* What you are asked to do:
Check each statement against the text on managing product page sessions, which follows. For each one, reply yes or no and quote the exact words that decide it.
1. Creating a ProductPage instance starts a client session automatically.
2. With a location ID that does not exist, the page data is still empty after the update.
3. The async with statement is described as the more concise option for simple one-time use cases.

+++ Selected extract +++

Managing Product Page Sessions

The ProductPage class acts as a high-level client for interacting with a product page. There are several ways to create and manage ProductPage instances, depending on the use case.

Creating Product Pages

Instantiating ProductPage does not automatically establish a client session. The session is started and closed explicitly using the start_session and close_session methods, respectively. The page data is fetched using the update method.

import asyncio
from freshpointsync import ProductPage

LOCATION_ID = 296

async def main() -> None:
    page = ProductPage(location_id=LOCATION_ID)
    try:
        await page.start_session()
        print(f'Fetching data for location ID {page.data.location_id}...')
        await page.update()
        print(f'Location Name: {page.data.location}')
    finally:
        await page.close_session()

if __name__ == '__main__':
    asyncio.run(main())

In the example above, a new ProductPage instance is created with the location ID 296. The session is started, the page data is fetched, and the location name is printed. Lastly, the session is closed in the finally block to ensure the disconnect.

Note

If you specify a non-existent location ID, the page data will remain empty after the update.

Leveraging the Asynchronous Context Manager

ProductPage implements the asynchronous context manager protocol. This means that you can use the async with statement to manage the session lifecycle automatically, without the need to call start_session and close_session explicitly or use the try-finally block.

import asyncio
from freshpointsync import ProductPage

LOCATION_ID = 296

async def main() -> None:
    async with ProductPage(location_id=LOCATION_ID) as page:
        print(f'Fetching data for location ID {page.data.location_id}...')
        await page.update()
        print(f'Location Name: {page.data.location}')

if __name__ == '__main__':
    asyncio.run(main())

The example above is equivalent to the previous one. The ProductPage instance is created, the session is started, the page data is fetched, and the location name is printed. The session is closed automatically when the context manager exits.

Tip

Opting for manual session management or using the context manager depends on the use case and the desired level of control over the object lifecycle.

While the async with statement is more concise and convenient for simple one-time use cases, manual session management may be suitable in more complex scenarios, such as when you need to reuse the object multiple times or store it as a class attribute.

+++ Data records +++

Calculated properties

- rhombohedral Tl₂CaTe₂ in R3̄m, no. 166: r²SCAN+rVV10 formation energy -0.94 eV per atom
- monoclinic CsBa₇Ge₃Bi in Pm, no. 6: r²SCAN+rVV10 formation energy -0.69 eV per atom
- orthorhombic CuGe₂N₃ in Imm2, no. 44: r²SCAN formation energy -0.02 eV per atom
- CeRu2Si2 in I4/mmm: GGA-PBE formation energy -0.86 eV per atom
- monoclinic zirconium dichloride in C2/m, no. 12: r²SCAN+D4 formation energy -1.90 eV per atom [experimental value: ZrCl2 (phase not stated): formation enthalpy = -502 kJ/mol, or -1.734 eV/atom (298.15 K)]
- rhombohedral RaZrF₆ in R3̄, no. 148: r²SCAN+rVV10 formation energy -4.16 eV per atom
- K2Ba2W3O12 in P1: r²SCAN formation energy -2.63 eV per atom
- trigonal SrBiRuO₆ in P3̄1m, no. 162: r²SCAN formation energy -1.55 eV per atom
- orthorhombic yttrium lithium fluoride in Cmcm, no. 63: GGA-PBE formation energy -3.65 eV per atom
- MgTa2Ni9 in P-3m1: GGA-PBEsol formation energy -0.32 eV per atom
- monoclinic KSb in P2₁/c, no. 14: r²SCAN formation energy -0.58 eV per atom [experimental value: formation enthalpy = -82.42 kJ/mol (298.15 K, National Bureau of Standards selected value)]
- Re2FeSi in Fm-3m: r²SCAN formation energy -0.10 eV per atom
- tetragonal Mo₂CrSi₆ in I4/mmm, no. 139: r²SCAN formation energy -0.39 eV per atom
- CoF2 in C2/m: r²SCAN+U formation energy -2.31 eV per atom [experimental value: CoF2 (tetragonal, P42/mnm): formation enthalpy = -671.5 kJ/mol (298 K)]
- Tl3YBr6 in P21/c: r²SCAN+rVV10 formation energy -1.43 eV per atom
- monoclinic MnFe₂B₃ in P2₁/c, no. 14: r²SCAN formation energy -0.32 eV per atom
- MnFeO3 in R-3: r²SCAN+U formation energy -1.80 eV per atom
- berlinite (AlPO4) in P3121: r²SCAN formation energy -2.86 eV per atom [experimental value: formation enthalpy = -1734 kJ/mol (298.15 K, HF solution calorimetry of Juza et al.)]
- CsFeSiO4 in Pna21: r²SCAN+U formation energy -2.45 eV per atom
- hexagonal GdReC₂ in P6₃/mmc, no. 194: r²SCAN formation energy -0.10 eV per atom
- Re8In2P in P4/mmm: r²SCAN formation energy 0.56 eV per atom
- tetragonal diindium triselenide in I4₁/amd, no. 141: r²SCAN+rVV10 formation energy -0.67 eV per atom [experimental value: In2Se3 (SOL-A): formation enthalpy = -78 kcal/mol (298 K)]
- monoclinic sodium ditungstate in C2/m, no. 12: GGA-PBE formation energy -2.17 eV per atom [experimental value: Na2W2O7 (Cmce): formation enthalpy = -574.8 kcal/mol, or -2.266 eV/atom (298 K)]
- Tc3Co3BP2 in P-62m: GGA-PBE formation energy -0.43 eV per atom
- ZnMnO3 in R-3: r²SCAN formation energy -1.89 eV per atom
- orthorhombic Sr₂CuBS₄ in Fddd, no. 70: GGA-PBE formation energy -1.15 eV per atom
- laitakarite (Bi₄Se₃): GGA-PBE formation energy -0.27 eV per atom
- AgCd in P213, no spin: r²SCAN formation energy -0.03 eV per atom [experimental value: AgCd (Pm-3m): formation enthalpy = -18 kJ/mol]
- VBr2 in Fd-3m: r²SCAN+U+rVV10 formation energy -1.21 eV per atom [experimental value: VBr2 (P-3m1): formation enthalpy = -87.3 kcal/mol (298 K)]
- monoclinic NaBi₂FeS₅ in P2/m, no. 10: r²SCAN formation energy -0.58 eV per atom
- K2TiTeO6 in Fm-3m: GGA-PBE formation energy -1.84 eV per atom
- hexagonal Cs₂MnVF₆ in P6̄m2, no. 187: r²SCAN+U formation energy -3.02 eV per atom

Computed values

DFT (PBE) predicts that the iron aluminum gallium fluoride FeAlGaF9 in #156 (remark: doubtful) has a directional harmonic mean hole mass ⟨1/mh*⟩⁻¹ of 2.071 m_0. DFT (PBE) predicts that Ta2O5 (tantalum pentoxide) in #55 (remark: doubtful) has a directional harmonic mean hole mass ⟨1/mh*⟩⁻¹ of 5.249 m_0. rSCAN gives Ba2ZrTiO6 in P4mm (remark: doubtful) a directional harmonic mean hole mass ⟨1/mh*⟩⁻¹ of 1.247 m_0. PBE+D3(BJ) gives a 2D sheet of In4Ga2Se5S in #8 (2 layers) a directional harmonic mean hole mass ⟨1/mh*⟩⁻¹ of 2.554 m_0. PBE+rVV10L predicts that Ge2BiSbSe5 in #8 (remark: doubtful: the gap is so narrow that the bands may be inverted) has a directional harmonic mean hole mass ⟨1/mh*⟩⁻¹ of 0.248 m_0. DFT (PBE) predicts that BaPbSr2Ti4O12 in #123 (remark: doubtful) has a directional harmonic mean hole mass ⟨1/mh*⟩⁻¹ of 1.290 m_0. DFT (PBE) predicts that NaLiZrMoO6 in R3 (remark: doubtful) has a directional harmonic mean hole mass ⟨1/mh*⟩⁻¹ of 3.212 m_0. DFT (PBE) predicts that the lithium silver fluoride Li3AgF4 in #229 (remark: doubtful) has a directional harmonic mean hole mass ⟨1/mh*⟩⁻¹ of 1.207 m_0. LDA (VWN) gives a 2D sheet of Tl2O (thallium(I) oxide) in #166 (2 layers) a directional harmonic mean hole mass ⟨1/mh*⟩⁻¹ of 0.252 m_0. DFT (PBE) gives Y4CaCdSe8 in F-43m a directional harmonic mean hole mass ⟨1/mh*⟩⁻¹ of 0.518 m_0 and a ΔH_mix relative to Y2CaSe4 (Fd-3m) and Y2CdSe4 (Fd-3m) of 1.412 meV per atom. PBEsol+D3(BJ) predicts that Bi2Sb4Se6Te3 in #12 (remark: doubtful: the gap is so narrow that the bands may be inverted) has a directional harmonic mean hole mass ⟨1/mh*⟩⁻¹ of 0.100 m_0. DFT (PBEsol) predicts that Mg2SnGeO6 in R3 (remark: doubtful) has a directional harmonic mean hole mass ⟨1/mh*⟩⁻¹ of 1.937 m_0. DFT (PBEsol) predicts that the silver hafnium nitride AgHf2N3 in #166 (remark: doubtful) has a directional harmonic mean hole mass ⟨1/mh*⟩⁻¹ of 1.713 m_0. DFT (r2SCAN) gives InGa2P2As in #8 a directional harmonic mean hole mass ⟨1/mh*⟩⁻¹ of 0.182 m_0. DFT (PBEsol) gives RbAuI2Br in #2 (remark: doubtful: the gap is so narrow that the bands may be inverted) a directional harmonic mean hole mass ⟨1/mh*⟩⁻¹ of 0.182 m_0. DFT (LDA) predicts that the magnesium cadmium zinc oxide MgCdZn2O4 in #156 has a directional harmonic mean hole mass ⟨1/mh*⟩⁻¹ of 0.641 m_0, an arithmetic mean of the Voigt and Reuss shear moduli of 32.48 GPa, an E_VRH of 90.34 GPa, a c11 of 180.8 GPa and a c12 of 110.6 GPa.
* Cd3SSe2 in I-4m2: r2SCAN meta-GGA shear modulus (Hill average) 15.73 GPa, Young's modulus (Hill average) 43.06 GPa, elastic constant C11 81.54 GPa, elastic constant C12 34.26 GPa, elastic constant C13 48.93 GPa
* PbCuSe2 in P4/mmm: DFT (PBEsol) volume 22.4 Å³ per atom
* In3BN4 in P3m1: LAK energy of formation 0.06 eV per atom
* klockmannite CuSe in P63/mmc: PBE+D3(BJ) volume 19.7 Å³ per atom [lab value: volume 19.31 Å³/atom (diffraction)]
* BeTe2 in Pa-3: DFT (PBE) (remark: doubtful) longitudinal speed of sound in a polycrystal 3.777 km/s, transverse speed of sound in a polycrystal 2.064 km/s, elastic Debye temperature 240.1 K
* Ge5Si4Sn in I-4m2, uniaxial [110] strain of +0.5%: DFT (PBEsol) energy relative to the unstrained cell 0.154 meV/atom, uniaxial stress, positive in tension 0.485 GPa
* GeS4Sb2, nanosheet, uniaxial strain of +2.4% in the sheet plane, transverse to the shortest primitive vector: DFT-LDA (remark: doubtful) work function 5.41 eV
* S5TaV in P2/m, at a pressure of 4 GPa: DFT (PBEsol) density of states within about 0.4 eV of the Fermi level 0.473 states/eV per atom
* zincblende GeSi: r2SCAN meta-GGA energy relative to the I-4m2 structure -432.2 meV/atom
* C2HfSi in R3m, ε_biax = +2% in the (0001) plane: DFT (PBEsol) energy relative to the unstrained cell 10.40 meV/atom, mean in-plane stress, positive in tension 6.237 GPa
* LiLuCr3O8 in P3m1: PBE+U energy of formation -2.47 eV per atom
* CoNiSi2 in P4/mmm, -3.6% biaxial strain in the (100) plane: DFT-LDA density of states within about 0.2 eV of the Fermi level 0.560 states/eV per atom, energy relative to the unstrained cell 8.130 meV/atom, mean in-plane stress, positive in tension -2.345 GPa
* wurtzite CdSe in P63mc: AM05 computed smallest direct gap 0.724 eV [lab value: band gap 1.7 eV (hexagonal)]
* AsGaInP in R3m: r2SCAN meta-GGA volume 24.3 Å³ per atom
* GeSi3TaTi in C2: DFT (PBE) density of states within about 0.2 eV of the Fermi level 0.275 states/eV per atom
* ClSbSn in P3m1, at a pressure of 4 GPa: PBE+D3(BJ) change in volume -9.682 %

Simulation summary

Compound; Case; Theory; Shortest bond length from In to the ligand's amine N [Å]; Longest bond length from In to the ligand's amine N [Å]; Shortest bond length from In to water [Å]; Longest bond length from In to water [Å]
In(C4H13N3)(H2O)3³⁺ (aq); "distorted octahedral, singlet, ligand bound by 3 amine N; ligand, in any protonation state: diethylenetriamine"; B3LYP-D4/C-PCM with no outer waters; 2.248; 2.282; 2.224; 2.262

Calculations on monoclinic In2TlKCl4 (P2/m, monoclinic) with r2SCAN+rVV10 yield a volume per atom of 31 Å³ per atom.
With DFT-HSE06, we obtain for hexagonal TiHf5S6 (P-62m, hexagonal) (+2% isotropic strain within the (0001) plane) a volume per atom of 17 Å³ per atom.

NiTeO4 (P2_1/c, no. 14) by HSE06 -> calculated minimum vertical gap between the valence and conduction bands 2.83 eV, theoretical density 6.32 g/cm^3, formation energy ΔEcp relative to the most competing phases -58 meV atom⁻¹
SrBi4Te7 (P-3m1, no. 164) by HSE06 -> calculated minimum vertical gap between the valence and conduction bands 0.80 eV, calculated band-gap energy (incl. SOC) 0.00 eV
SnS3 (P2_1/m, no. 11) by optB86b-vdW -> calculated minimum vertical gap between the valence and conduction bands 0.34 eV
AgCuCdSiSe4 (I-4, no. 82) by HSE06 -> calculated minimum vertical gap between the valence and conduction bands 1.72 eV
Bi2GeTe4 (R-3m, no. 166) by HSE06 -> calculated minimum vertical gap between the valence and conduction bands 1.03 eV [experimental value: band gap = 0.18 eV]
Li2ZnSnS4 (I-42m) by HSE06+D3 -> calculated minimum vertical gap between the valence and conduction bands 3.10 eV, calculated band-gap energy (incl. SOC) 3.07 eV, theoretical density 3.37 g/cm^3, formation energy ΔEcp relative to the most competing phases 12 meV atom⁻¹ [experimental value: Li2ZnSnS4 (Pc): band gap = 2.87 eV (powder, diffuse reflectance); Li2ZnSnS4 (phase not stated): density = 3.173 g/cm³ (calculated from X-ray cell)]
CdZn4Se4S (Imm2, no. 44) by HSE06 -> calculated minimum vertical gap between the valence and conduction bands 2.24 eV, calculated band-gap energy (incl. SOC) 2.12 eV, theoretical density 5.08 g/cm^3, formation energy ΔEcp relative to the most competing phases 13 meV atom⁻¹
Cu2ZnSiTe4 (I-42m, no. 121) by HSE06+D3 -> calculated minimum vertical gap between the valence and conduction bands 1.30 eV, calculated band-gap energy (incl. SOC) 0.95 eV, theoretical density 5.95 g/cm^3, formation energy ΔEcp relative to the most competing phases -7 meV atom⁻¹ [experimental value: band gap = 1.47 eV (stannite, 300 K, direct), band gap = 1.47 eV (tetragonal), density = 5.77 g/cm³ (stannite, 300 K, X-ray)]
CdGaSbS (R3m, no. 160) by HSE06 -> calculated minimum vertical gap between the valence and conduction bands 0.90 eV, calculated band-gap energy (incl. SOC) 0.68 eV
Sr2Mn2O5 (Pbam, no. 55) by HSE06 -> calculated minimum vertical gap between the valence and conduction bands 3.15 eV
LiAlTe2 (I-42d) by HSEsol -> calculated minimum vertical gap between the valence and conduction bands 2.96 eV, calculated band-gap energy (incl. SOC) 2.72 eV, theoretical density 4.11 g/cm^3, formation energy ΔEcp relative to the most competing phases -55 meV atom⁻¹
CaFeO(AsO4) (P212121) by HSE06 -> calculated minimum vertical gap between the valence and conduction bands 3.42 eV, theoretical density 4.09 g/cm^3, formation energy ΔEcp relative to the most competing phases 51 meV atom⁻¹
ScInTe3 (R3m, no. 160) by r2SCAN -> calculated minimum vertical gap between the valence and conduction bands 1.00 eV, calculated band-gap energy (incl. SOC) 0.59 eV
Ga3SiCN3 (P3m1, no. 156) by HSE06 -> calculated minimum vertical gap between the valence and conduction bands 3.52 eV, calculated band-gap energy (incl. SOC) 3.52 eV
BiInTe (P21/m) by HSE06 -> calculated minimum vertical gap between the valence and conduction bands 0.99 eV, calculated band-gap energy (incl. SOC) 0.33 eV
lithium indium oxide (I4_1/amd, no. 141) by HSE06 -> calculated minimum vertical gap between the valence and conduction bands 4.11 eV, calculated band-gap energy (incl. SOC) 3.39 eV [experimental value: band gap = 4.0 eV (tetragonal, powder, UV-vis diffuse reflectance)]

| Crystal | Functional | Onset of strong absorption (10 per μm) [eV] | Reflectance at 589 nm [%] | Refractive index at 589 nm | Extinction coefficient at 589 nm | Refractive index at 193 nm | Extinction coefficient at 193 nm |
|---|---|---|---|---|---|---|---|
| 2H beta-CuCNS | SCAN+rVV10 | 3.295 | 17.52 | 2.440 | 0.000 | 1.617 | 0.721 |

Calculated properties

Q: What does PBEsol+D3(BJ) give for SrN<sub>3</sub>I (P2<sub>1</sub>/m)?
A: The computed band gap is 2.62 eV.

Task: estimate the r2SCAN+D3(BJ) result for ThOHI (R-3m).
Answer: lowest optical phonon at the zone centre (negative if imaginary) 49.00 cm⁻¹

Task: estimate the LDA result for fluorite-type iron disilicide (+3.6% biaxial strain in the (001) plane).
Answer: density of states within about 0.2 eV of the Fermi level 0.826 states/eV per atom, mean Fermi velocity 4.186 10⁵ m/s, energy relative to the unstrained cell 17.29 meV/atom and mean in-plane stress, positive in tension 6.992 GPa

Q: What does PET-OMat-S+D3(BJ) (machine-learned potential) give for Rb<sub>2</sub>TiCl<sub>4</sub>Br<sub>2</sub> (I4/mmm) (+2.4% biaxial strain in the (001) plane)?
A: The volume is 29.4 Å³/atom.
Simulation summary

We ran PBEsol on a sheet of GeSb2Se2Te2 (+0.75% uniaxial strain along a shortest lattice vector) (remark: doubtful) and found that its E_vac − E_CBM is 5.06 eV. We ran PBE on barium iron tantalate [P4/mmm, No. 123] (remark: not the ground state) and found that its cell parameter a is 4.026 Å, its unit cell dimension c is 8.488 Å, its theoretical density is 7.331 g cm⁻³, its nearest-neighbor distance averaged over all atoms is 2.158 Å, its minimum first-shell distance around Ta is 1.981 Å and its longest Ta bond length in the first coordination shell is 2.013 Å. We ran PBEsol on AuIn₃ [C2/m, No. 12] and found that its heat of formation is -0.09 eV atom⁻¹. We ran PW91 on TiGeO₄ [Cmmm, No. 65] (+2% (100) biaxial strain, out-of-plane dimension fixed) and found that its calculated band gap Eg is 1.07 eV. We ran MS2 on Cu₂GaInO₄ [P3̄m1, No. 164] (remark: doubtful: it includes the strain energy of another functional's geometry) and found that its heat of formation is -1.17 eV atom⁻¹. We ran PBE+U on Na₂LiCrF₇ [Ima2, No. 46] and found that its max. atomic spin moment ms is 2.020 μ_B. When CaSn [Cmcm] is calculated with rSCAN (remark: doubtful), the mean Fermi velocity ⟨vF⟩ is 4.117 10⁵ m/s. We ran PBE on InN [F-43m] (+3% biaxial strain in the (111) plane) and found that its cell parameter a is 5.111 Å, its theoretical density is 6.419 g cm⁻³, its nearest-neighbor distance averaged over all atoms is 2.189 Å, its minimum first-shell distance around In is 2.189 Å, its longest In bond length in the first coordination shell is 2.222 Å and its ε⊥ (normal to the (111) plane) is -1.779 %. Experiment gives unstrained InN (cubic, F-43m) a = 4.98 Å (300 K) and a density of 6.97 g/cm³ (X-ray). When WMo₂CrN₄ [P3m1, No. 156] is calculated with PBE (remark: doubtful), the mean atomic volume is 9.7 Å³/atom. When CuAu-type In₀.₅Ga₀.₅As (pressurized to 4.5 GPa) is calculated with LDA (remark: without LO-TO splitting), the highest phonon wavenumber at q = 0 (without LO–TO splitting) is 270 cm^-1. When CsRbSnBr₂Cl₄ [I4̄m2, No. 119] (sheared by +1.5% between the [100] and [001] axes) is calculated with PBE (remark: doubtful: the differences between the cells may be largely numerical noise or rounding), the hole eff. mass (directional harmonic avg.) is 1.574 mₑ. When Pd4AuAgSn4 [Pm] is calculated with LAK, the D(E) averaged from about 0.2 eV below to about 0.2 eV above EF is 0.303 states/eV per atom. We ran PBE+D3(BJ) on TaW3S7Te [Cm] and found that its heat of formation is -0.88 eV atom⁻¹. We ran HSE06 on InAlAsP [Pmm2] and found that its calculated minimum direct band gap is 1.918 eV. We ran PBE on a two-dimensional structure of germanium selenide (+2% in-plane uniaxial strain perpendicular to the shortest lattice vector) and found that its calculated minimum direct band gap is 0.973 eV. We ran PBE on YNi₂Ga [Pnma, No. 62] and found that its calculated band gap on the k-point mesh, which may exceed the true gap (0 if below 0.1 eV) is 0.00 eV.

Calculated properties

Within r²SCAN, ScNiPt6 in P4/mmm is found to have a Bader volume averaged over Sc sites of 8.9 Å3, a Bader volume averaged over Ni sites of 10.1 Å3 and a Bader volume averaged over Pt sites of 16.9 Å3.
Ti3InSe6 in P-3m1 was studied in r²SCAN+rVV10, where its centroid of the occupied Se 4p PDOS (E_F = 0) equals -3.29 eV.
YNiRu2B in P4/mmm was studied in r²SCAN, where its intensity reflection coefficient at 450 nm equals 50 %, its intensity reflection coefficient at 550 nm equals 53 %, its intensity reflection coefficient at 633 nm equals 52 % and its intensity reflection coefficient at 650 nm equals 52 %.
Al3RhZr2 in P63/mmc was studied in r²SCAN, where its g(E_F) equals 0.60 per eV per atom.
Within r²SCAN, Ga3IrY2 in P63/mmc is found to have an average Y Bader charge of 1.52 e, an average Ir Bader charge of -1.83 e and an average Ga Bader charge of -0.40 e.
Within r²SCAN, Sn2Zr6Si in P-62m is found to have a D(E_F) with spin-orbit interaction of 0.38 per eV per atom.
Within r²SCAN, TaBi2LiS6 in R3 is found to have a Bader volume averaged over Li sites of 3.8 Å3, a Bader volume averaged over Bi sites of 23.0 Å3, a Bader volume averaged over Ta sites of 12.2 Å3 and a Bader volume averaged over S sites of 28.7 Å3.
SnFe13La6 in I4/mcm was studied in r²SCAN, where its D(E_F) with spin-orbit interaction equals 0.78 per eV per atom.
Within r²SCAN, Ir3RuTh2Si4 in P-4m2 is found to have an unscreened Drude plasma frequency ħω_p of 3.52 eV, a smallest principal Drude plasma energy ħω_p of 1.55 eV, a lowest plasmon excitation energy of 17.67 eV, a total solar absorptance of an opaque surface of 49 %, a luminous transmittance of a 10 nm thick film of 27 % and a bandwidth of hyperbolic dispersion of 0.00 eV.
Al4ZnBa3 in Pmmn was studied in r²SCAN, where its color coordinate L* equals 77, its colour parameter a* equals -2, its b* (CIELAB color) equals 2 and its metric chroma C*_ab equals 3.
NiNbP8 in P-31c was studied in r²SCAN, where its ρλ product along the least favorable axis equals 33.6 ×10⁻¹⁶ Ω m² and its transport spin polarization P_t equals -35 %.
Pd5MgSi in P4/mmm was studied in r²SCAN, where its formation energy equals -0.60 eV/atom.
PdNaIO6 in P312 was studied in r²SCAN, where its EFG tensor eigenvalue V_zz for Na equals -0.53 ×10²¹ V/m², its η_Q(Na) equals 0.00, its abs(C_Q) for Na equals 1.34 MHz, its highest NQR transition frequency for Na equals 0.668 MHz, its EFG tensor eigenvalue V_zz for I equals 6.12 ×10²¹ V/m² and its η_Q(I) equals 0.00.
Within HSE06, WHfMn2O8 in Cmmm is found to have a largest absolute integrated magnetization in any Mn atomic sphere of 3.35 μB.
Within r²SCAN, the 193Ir Mössbauer spectrum of Al4IrRhSr2 in Amm2 is found to have an Ir Mössbauer shift δ (w.r.t. Ir metal) of 1.20 mm/s.
Within r²SCAN+rVV10, Sr3Br5Cl in P2/m is found to have a m_e* of 0.39 m_0.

+++

* Task output:
1. No: "Instantiating ProductPage does not automatically establish a client session."
2. Yes: "If you specify a non-existent location ID, the page data will remain empty after the update."
3. Yes: "the async with statement is more concise and convenient for simple one-time use cases"